**DOCUMENT SEGMENT:**
╭──

Pre-increment vs. Post-increment: Which is Faster for 3D Software Development?

By Kevin Tatterson

It was fun writing my first two blog posts – because I like pushing people’s buttons with controversial, philosophical subjects. But for this article, I’d like to get technical.

Pre-increment vs. Post-increment in 3D Software Development

I was asked recently, “Did you know that pre-increment was faster than post-increment?” I answered, “No”. The claim:

++d is faster than d++

The explanation: the implementation of post-increment (d++) must create a temporary storage for housing the original value of d, increment/store d, and return the original temporary value. In contrast, pre-increment (++d) only has to increment/store the value and return it – no temporary required.

To put things in programming speak, suppose we implement our own integer class and implement the overloads for pre and post-increment:

class myint

{

int n;

public:

myint( int _n ): n(_n) {}

myint( const myint & m )

╰──

**WHAT TO DO:** From the article on pre-increment versus post-increment above, list every action that, according to the passage beginning "The explanation:", the implementation of post-increment (d++) must carry out.

**PROVIDED DATA:**
╭──

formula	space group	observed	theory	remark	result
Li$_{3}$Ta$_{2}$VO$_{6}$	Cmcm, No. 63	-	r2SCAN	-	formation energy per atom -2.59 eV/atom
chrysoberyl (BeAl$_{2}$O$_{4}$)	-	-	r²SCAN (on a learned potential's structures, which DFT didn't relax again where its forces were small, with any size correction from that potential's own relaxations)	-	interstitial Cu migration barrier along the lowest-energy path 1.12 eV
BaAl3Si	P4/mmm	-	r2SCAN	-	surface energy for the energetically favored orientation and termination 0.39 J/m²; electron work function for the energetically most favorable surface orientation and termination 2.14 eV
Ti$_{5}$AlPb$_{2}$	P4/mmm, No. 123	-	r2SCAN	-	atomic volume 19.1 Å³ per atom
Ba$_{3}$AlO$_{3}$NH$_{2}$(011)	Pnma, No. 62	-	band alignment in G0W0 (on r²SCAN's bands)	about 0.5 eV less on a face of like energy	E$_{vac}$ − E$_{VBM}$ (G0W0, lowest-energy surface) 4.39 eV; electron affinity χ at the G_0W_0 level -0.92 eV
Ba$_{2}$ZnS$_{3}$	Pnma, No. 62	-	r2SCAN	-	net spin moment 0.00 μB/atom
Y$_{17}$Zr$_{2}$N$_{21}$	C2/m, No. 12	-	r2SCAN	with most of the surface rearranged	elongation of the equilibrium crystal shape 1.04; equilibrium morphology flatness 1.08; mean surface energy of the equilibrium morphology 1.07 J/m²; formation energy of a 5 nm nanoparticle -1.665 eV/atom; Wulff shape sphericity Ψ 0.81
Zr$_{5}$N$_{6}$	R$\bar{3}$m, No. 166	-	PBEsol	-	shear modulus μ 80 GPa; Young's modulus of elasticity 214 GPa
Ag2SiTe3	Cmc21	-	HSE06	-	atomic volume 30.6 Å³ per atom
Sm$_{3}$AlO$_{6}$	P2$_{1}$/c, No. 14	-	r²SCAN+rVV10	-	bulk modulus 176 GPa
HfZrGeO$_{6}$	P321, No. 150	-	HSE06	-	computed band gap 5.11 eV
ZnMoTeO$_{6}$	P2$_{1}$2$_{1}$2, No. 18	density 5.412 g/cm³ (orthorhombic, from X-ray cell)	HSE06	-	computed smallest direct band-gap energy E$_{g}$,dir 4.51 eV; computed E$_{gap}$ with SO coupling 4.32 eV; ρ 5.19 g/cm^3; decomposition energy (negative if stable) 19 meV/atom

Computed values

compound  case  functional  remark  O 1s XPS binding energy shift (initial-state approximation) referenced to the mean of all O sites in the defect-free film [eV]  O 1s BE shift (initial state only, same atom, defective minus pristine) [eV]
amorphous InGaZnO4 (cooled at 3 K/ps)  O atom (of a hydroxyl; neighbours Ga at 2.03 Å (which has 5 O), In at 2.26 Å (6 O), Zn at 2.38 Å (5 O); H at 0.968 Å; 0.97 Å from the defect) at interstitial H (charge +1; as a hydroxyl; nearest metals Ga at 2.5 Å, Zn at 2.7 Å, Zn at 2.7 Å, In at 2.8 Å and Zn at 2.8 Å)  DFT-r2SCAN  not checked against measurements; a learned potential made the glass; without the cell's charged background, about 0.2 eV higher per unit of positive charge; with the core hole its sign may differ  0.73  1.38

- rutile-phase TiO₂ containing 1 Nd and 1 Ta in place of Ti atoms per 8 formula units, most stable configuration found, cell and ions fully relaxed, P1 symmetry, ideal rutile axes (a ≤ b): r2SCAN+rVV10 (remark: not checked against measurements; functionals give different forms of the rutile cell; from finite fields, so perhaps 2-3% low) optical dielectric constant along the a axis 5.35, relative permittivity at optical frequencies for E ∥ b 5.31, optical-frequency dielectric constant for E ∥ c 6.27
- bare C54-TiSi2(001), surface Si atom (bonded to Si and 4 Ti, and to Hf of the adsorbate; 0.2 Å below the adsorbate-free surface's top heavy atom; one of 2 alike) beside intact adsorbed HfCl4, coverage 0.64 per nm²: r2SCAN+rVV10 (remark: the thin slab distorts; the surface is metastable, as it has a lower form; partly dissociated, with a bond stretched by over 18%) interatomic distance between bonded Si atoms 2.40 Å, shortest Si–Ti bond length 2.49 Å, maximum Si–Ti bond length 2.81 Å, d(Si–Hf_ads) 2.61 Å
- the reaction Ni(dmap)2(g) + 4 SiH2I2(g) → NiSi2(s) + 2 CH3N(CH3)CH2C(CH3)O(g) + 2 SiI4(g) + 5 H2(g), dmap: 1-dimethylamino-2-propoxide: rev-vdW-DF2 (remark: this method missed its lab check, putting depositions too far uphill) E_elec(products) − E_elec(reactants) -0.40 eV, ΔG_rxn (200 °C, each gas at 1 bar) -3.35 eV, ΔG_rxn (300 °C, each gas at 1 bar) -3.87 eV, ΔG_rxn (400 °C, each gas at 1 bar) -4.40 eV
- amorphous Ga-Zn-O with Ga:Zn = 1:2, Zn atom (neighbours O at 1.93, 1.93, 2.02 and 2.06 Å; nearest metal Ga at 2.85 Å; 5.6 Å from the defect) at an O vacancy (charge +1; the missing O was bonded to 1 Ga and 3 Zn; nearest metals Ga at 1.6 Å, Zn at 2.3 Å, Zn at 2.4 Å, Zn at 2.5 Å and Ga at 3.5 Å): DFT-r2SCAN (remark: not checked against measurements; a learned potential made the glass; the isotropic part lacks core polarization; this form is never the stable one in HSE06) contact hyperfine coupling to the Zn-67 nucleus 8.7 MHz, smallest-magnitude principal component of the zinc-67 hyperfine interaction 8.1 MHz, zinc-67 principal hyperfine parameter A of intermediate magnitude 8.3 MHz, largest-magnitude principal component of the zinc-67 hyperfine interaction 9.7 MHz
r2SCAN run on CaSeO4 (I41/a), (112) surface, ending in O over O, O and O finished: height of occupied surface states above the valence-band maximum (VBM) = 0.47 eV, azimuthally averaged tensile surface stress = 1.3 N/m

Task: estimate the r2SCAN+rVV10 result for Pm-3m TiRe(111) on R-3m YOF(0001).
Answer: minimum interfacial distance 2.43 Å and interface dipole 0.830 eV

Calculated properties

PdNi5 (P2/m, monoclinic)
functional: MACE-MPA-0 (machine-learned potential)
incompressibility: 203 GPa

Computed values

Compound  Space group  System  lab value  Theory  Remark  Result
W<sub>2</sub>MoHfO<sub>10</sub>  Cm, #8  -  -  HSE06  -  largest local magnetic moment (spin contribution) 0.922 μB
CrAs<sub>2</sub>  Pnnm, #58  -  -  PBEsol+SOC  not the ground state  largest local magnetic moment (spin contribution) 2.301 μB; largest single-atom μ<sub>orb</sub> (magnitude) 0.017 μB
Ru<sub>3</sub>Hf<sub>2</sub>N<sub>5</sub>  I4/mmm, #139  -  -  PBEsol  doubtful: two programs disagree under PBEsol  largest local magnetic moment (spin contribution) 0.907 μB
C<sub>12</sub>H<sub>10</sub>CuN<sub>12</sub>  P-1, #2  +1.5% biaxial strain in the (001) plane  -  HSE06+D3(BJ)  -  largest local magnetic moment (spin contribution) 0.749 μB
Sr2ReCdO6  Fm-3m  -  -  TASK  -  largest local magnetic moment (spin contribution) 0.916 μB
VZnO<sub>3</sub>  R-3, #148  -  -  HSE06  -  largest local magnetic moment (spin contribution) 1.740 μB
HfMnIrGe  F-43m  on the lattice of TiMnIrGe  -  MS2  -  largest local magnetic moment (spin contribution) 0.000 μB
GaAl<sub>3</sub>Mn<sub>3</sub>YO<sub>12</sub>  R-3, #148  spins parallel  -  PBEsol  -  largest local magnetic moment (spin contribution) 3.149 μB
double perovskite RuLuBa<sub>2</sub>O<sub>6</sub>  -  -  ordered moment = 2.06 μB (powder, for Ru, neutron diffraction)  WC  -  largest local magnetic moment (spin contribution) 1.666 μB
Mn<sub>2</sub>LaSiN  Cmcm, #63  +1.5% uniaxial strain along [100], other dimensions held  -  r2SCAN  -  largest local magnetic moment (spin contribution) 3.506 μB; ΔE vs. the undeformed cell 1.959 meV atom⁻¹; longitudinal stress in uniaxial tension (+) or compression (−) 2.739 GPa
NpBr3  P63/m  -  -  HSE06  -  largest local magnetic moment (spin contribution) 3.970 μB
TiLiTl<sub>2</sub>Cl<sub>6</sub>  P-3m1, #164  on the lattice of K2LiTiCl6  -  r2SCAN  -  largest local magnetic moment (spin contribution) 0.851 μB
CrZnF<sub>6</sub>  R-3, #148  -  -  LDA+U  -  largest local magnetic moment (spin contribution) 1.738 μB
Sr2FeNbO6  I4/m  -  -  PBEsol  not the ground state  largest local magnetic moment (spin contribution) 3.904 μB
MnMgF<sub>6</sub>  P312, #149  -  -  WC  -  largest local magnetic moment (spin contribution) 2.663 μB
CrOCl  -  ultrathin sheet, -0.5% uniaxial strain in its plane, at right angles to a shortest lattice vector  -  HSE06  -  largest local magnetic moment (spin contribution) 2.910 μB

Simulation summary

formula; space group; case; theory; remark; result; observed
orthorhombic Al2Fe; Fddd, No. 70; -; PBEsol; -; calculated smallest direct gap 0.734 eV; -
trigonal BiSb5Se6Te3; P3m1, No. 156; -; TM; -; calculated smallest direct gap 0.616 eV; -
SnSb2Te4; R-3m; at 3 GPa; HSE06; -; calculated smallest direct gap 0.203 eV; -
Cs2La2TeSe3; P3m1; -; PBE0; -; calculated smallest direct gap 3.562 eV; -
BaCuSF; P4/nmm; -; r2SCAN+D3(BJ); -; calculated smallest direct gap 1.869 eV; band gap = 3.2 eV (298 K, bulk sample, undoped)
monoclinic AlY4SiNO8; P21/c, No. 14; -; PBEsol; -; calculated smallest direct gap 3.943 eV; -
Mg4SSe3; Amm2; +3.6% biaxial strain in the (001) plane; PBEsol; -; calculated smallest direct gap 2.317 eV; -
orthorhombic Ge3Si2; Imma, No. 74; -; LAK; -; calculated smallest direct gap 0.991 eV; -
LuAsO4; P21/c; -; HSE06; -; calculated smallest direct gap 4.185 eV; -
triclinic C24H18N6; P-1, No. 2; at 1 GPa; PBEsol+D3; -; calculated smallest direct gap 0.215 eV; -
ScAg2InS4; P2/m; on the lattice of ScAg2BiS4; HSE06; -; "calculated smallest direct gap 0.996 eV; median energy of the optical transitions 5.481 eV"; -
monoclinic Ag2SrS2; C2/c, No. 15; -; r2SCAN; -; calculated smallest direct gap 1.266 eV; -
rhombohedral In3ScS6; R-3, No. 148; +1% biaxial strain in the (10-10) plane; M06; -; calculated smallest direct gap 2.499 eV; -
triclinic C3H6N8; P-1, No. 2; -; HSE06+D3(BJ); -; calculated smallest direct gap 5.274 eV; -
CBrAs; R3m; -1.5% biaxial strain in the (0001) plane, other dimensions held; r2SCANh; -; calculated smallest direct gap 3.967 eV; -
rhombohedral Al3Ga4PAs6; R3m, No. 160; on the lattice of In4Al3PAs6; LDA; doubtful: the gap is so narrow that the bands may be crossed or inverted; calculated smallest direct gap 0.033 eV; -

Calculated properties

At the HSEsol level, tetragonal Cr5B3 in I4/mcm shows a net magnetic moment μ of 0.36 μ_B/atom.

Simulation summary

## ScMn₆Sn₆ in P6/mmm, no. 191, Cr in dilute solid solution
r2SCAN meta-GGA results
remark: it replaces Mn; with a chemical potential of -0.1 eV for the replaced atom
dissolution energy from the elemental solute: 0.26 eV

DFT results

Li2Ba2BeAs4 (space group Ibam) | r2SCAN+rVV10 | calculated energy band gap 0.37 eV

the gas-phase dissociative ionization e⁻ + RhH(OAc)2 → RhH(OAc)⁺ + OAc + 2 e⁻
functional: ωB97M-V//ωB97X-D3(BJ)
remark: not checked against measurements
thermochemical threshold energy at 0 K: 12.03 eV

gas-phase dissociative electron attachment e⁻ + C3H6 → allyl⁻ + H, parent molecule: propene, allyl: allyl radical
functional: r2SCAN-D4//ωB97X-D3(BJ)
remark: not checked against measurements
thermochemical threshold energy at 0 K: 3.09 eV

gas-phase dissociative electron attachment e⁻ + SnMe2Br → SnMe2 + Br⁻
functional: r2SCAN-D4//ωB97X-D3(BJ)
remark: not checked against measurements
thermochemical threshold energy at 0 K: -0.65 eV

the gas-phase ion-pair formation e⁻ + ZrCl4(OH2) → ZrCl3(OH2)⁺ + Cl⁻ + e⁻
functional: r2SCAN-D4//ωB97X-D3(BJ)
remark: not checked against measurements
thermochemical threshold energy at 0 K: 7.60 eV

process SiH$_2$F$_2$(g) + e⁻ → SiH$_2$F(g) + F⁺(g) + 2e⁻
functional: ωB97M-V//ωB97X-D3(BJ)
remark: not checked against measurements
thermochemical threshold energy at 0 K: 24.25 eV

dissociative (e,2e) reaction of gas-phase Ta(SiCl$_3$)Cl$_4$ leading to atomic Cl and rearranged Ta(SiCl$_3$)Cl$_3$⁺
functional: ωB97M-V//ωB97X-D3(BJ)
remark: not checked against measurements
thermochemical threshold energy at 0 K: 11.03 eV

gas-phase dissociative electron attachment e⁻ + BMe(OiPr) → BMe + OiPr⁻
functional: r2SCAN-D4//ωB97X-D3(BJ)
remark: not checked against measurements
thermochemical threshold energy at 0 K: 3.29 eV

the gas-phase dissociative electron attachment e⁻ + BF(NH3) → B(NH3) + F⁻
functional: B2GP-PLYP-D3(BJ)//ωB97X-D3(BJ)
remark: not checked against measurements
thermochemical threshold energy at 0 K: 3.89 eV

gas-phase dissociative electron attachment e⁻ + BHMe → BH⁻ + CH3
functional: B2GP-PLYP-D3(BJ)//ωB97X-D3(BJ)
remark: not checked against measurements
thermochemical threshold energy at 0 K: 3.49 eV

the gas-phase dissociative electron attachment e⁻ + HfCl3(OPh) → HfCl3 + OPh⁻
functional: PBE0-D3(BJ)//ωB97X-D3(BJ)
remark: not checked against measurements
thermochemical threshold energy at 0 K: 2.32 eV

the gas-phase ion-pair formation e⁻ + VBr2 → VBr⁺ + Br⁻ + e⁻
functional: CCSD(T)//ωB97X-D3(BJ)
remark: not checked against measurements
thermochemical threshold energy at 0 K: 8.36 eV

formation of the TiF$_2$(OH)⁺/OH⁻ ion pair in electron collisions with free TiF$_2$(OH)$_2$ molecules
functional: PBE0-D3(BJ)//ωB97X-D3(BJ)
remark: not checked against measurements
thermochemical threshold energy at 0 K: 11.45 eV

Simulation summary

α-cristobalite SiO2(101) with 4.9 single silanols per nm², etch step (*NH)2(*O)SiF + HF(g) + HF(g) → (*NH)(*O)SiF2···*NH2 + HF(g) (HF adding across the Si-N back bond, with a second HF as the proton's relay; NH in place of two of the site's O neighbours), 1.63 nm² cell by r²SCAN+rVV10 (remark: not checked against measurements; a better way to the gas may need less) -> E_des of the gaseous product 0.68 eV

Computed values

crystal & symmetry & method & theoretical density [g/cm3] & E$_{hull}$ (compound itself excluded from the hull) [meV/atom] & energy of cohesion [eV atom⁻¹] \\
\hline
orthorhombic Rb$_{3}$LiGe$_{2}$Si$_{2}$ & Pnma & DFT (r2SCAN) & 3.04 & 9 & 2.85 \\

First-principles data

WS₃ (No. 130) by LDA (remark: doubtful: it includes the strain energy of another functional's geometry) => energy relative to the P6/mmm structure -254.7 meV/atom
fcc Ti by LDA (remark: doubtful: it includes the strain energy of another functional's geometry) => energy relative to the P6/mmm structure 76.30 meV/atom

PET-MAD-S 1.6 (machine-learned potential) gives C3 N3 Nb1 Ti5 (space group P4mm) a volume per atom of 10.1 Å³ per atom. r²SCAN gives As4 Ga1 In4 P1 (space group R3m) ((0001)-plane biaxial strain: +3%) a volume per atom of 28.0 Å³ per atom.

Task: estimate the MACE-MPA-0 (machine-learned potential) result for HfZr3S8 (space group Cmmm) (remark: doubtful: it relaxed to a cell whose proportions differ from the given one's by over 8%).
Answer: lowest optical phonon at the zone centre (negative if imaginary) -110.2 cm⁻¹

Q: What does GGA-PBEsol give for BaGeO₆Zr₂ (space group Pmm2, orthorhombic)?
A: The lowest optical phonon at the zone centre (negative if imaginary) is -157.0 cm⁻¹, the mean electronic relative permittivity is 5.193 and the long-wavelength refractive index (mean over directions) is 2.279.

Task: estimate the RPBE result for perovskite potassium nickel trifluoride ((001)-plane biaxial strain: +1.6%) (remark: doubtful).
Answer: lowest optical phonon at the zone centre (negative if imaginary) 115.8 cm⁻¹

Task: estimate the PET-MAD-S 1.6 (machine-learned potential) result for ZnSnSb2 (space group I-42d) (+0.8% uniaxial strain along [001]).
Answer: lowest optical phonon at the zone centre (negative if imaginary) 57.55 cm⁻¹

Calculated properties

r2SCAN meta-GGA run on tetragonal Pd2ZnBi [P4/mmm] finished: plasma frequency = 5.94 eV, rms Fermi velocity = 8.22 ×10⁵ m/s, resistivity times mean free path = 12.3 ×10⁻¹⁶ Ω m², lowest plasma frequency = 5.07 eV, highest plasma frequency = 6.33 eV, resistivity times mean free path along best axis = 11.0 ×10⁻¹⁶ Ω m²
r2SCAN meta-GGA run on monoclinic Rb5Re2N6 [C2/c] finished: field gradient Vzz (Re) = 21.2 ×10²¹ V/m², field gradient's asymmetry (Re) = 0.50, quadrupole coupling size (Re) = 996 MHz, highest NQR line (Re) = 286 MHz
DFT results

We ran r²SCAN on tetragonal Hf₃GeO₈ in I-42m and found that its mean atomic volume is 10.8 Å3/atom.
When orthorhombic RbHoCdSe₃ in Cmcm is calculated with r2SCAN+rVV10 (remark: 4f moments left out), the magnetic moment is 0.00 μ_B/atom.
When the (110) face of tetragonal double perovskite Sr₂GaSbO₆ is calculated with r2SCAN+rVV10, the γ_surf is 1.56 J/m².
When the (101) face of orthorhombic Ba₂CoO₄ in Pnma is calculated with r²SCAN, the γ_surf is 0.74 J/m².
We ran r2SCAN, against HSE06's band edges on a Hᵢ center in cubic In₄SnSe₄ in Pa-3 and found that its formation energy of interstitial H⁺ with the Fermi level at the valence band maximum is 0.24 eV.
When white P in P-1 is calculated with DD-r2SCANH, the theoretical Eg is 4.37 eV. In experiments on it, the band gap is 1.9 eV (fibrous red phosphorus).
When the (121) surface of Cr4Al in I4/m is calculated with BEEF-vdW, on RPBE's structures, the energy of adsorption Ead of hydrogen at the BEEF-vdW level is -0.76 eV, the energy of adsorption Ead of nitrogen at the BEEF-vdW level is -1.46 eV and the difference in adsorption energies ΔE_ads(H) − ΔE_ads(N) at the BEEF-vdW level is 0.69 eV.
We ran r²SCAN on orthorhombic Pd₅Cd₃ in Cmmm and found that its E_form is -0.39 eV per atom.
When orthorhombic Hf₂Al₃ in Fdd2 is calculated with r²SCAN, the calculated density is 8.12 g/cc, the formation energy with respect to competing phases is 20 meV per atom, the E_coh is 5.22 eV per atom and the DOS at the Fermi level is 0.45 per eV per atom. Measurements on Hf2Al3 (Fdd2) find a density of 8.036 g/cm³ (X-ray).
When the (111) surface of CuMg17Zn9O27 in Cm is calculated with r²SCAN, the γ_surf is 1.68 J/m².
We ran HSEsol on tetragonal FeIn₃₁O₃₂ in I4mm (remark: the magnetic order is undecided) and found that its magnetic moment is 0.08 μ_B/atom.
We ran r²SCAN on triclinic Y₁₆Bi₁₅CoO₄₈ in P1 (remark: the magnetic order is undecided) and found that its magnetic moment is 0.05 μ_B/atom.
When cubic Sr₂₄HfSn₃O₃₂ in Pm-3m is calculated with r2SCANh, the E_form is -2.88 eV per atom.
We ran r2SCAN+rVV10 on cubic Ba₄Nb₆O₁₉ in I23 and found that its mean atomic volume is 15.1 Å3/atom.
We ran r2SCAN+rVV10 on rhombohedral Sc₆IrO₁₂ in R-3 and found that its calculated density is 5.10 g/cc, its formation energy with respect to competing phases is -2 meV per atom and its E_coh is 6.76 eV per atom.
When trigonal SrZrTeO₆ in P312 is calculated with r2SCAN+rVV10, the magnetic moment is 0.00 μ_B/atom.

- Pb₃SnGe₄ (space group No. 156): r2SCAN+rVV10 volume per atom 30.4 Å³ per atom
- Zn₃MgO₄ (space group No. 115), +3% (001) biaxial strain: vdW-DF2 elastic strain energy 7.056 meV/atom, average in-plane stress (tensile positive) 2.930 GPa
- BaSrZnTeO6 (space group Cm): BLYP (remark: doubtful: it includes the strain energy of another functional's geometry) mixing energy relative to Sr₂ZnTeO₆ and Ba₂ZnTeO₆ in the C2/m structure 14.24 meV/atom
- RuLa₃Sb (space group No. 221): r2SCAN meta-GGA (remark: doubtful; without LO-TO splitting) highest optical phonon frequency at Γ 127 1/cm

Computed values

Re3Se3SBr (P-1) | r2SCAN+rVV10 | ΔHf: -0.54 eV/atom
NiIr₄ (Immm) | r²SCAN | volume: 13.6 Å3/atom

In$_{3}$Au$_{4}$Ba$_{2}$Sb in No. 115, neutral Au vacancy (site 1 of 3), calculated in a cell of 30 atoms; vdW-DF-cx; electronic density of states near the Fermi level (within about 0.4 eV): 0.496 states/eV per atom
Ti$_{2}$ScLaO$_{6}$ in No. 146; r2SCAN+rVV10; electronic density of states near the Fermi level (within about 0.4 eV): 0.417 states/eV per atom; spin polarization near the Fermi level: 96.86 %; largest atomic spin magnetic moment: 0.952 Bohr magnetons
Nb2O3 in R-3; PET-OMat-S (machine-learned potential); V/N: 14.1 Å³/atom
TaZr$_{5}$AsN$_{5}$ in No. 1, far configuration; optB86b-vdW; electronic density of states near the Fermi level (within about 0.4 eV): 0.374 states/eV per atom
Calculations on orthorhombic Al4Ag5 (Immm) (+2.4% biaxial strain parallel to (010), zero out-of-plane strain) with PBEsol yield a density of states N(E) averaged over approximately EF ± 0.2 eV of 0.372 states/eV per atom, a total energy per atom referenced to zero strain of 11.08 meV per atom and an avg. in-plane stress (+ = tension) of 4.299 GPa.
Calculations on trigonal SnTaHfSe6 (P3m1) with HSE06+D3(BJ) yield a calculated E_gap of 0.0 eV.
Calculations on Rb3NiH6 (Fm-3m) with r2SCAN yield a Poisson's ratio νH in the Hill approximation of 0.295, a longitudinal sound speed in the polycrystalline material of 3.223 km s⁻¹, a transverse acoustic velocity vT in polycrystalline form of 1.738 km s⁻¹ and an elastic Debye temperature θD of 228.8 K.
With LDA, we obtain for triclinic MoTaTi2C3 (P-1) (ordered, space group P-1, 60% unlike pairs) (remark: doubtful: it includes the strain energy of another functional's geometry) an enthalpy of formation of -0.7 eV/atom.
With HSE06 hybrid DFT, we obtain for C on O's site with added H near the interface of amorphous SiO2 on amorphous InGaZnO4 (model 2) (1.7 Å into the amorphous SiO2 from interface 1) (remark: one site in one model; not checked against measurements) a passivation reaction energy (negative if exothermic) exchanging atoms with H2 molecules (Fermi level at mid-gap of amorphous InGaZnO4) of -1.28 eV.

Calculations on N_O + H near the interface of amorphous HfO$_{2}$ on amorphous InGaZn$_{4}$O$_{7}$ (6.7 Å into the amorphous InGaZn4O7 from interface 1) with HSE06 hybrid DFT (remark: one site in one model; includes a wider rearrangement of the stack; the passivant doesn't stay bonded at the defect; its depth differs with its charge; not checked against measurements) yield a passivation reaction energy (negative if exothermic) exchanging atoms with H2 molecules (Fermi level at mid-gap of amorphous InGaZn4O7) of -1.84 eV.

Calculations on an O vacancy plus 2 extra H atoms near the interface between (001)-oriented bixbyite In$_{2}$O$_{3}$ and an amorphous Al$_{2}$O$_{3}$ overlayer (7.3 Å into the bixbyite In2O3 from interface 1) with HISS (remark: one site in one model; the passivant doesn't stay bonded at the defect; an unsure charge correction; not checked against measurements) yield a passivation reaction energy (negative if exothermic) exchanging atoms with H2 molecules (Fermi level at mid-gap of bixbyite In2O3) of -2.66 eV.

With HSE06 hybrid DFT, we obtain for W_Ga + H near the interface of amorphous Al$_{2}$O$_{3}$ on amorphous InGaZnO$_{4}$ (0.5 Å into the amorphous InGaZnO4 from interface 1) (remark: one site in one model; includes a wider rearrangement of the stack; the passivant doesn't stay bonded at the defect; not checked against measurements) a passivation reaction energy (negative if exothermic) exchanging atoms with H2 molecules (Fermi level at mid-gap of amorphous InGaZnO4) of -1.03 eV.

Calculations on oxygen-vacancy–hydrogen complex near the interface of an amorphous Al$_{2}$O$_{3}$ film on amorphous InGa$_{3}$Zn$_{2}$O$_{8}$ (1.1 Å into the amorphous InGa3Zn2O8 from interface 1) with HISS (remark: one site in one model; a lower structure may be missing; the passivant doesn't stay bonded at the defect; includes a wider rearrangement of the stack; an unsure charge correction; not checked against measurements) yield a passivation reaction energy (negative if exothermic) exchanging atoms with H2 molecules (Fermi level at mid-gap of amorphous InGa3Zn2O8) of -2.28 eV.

╰──

**YOUR RESPONSE:**
- Create a temporary storage for housing the original value of d
- Increment/store d
- Return the original temporary value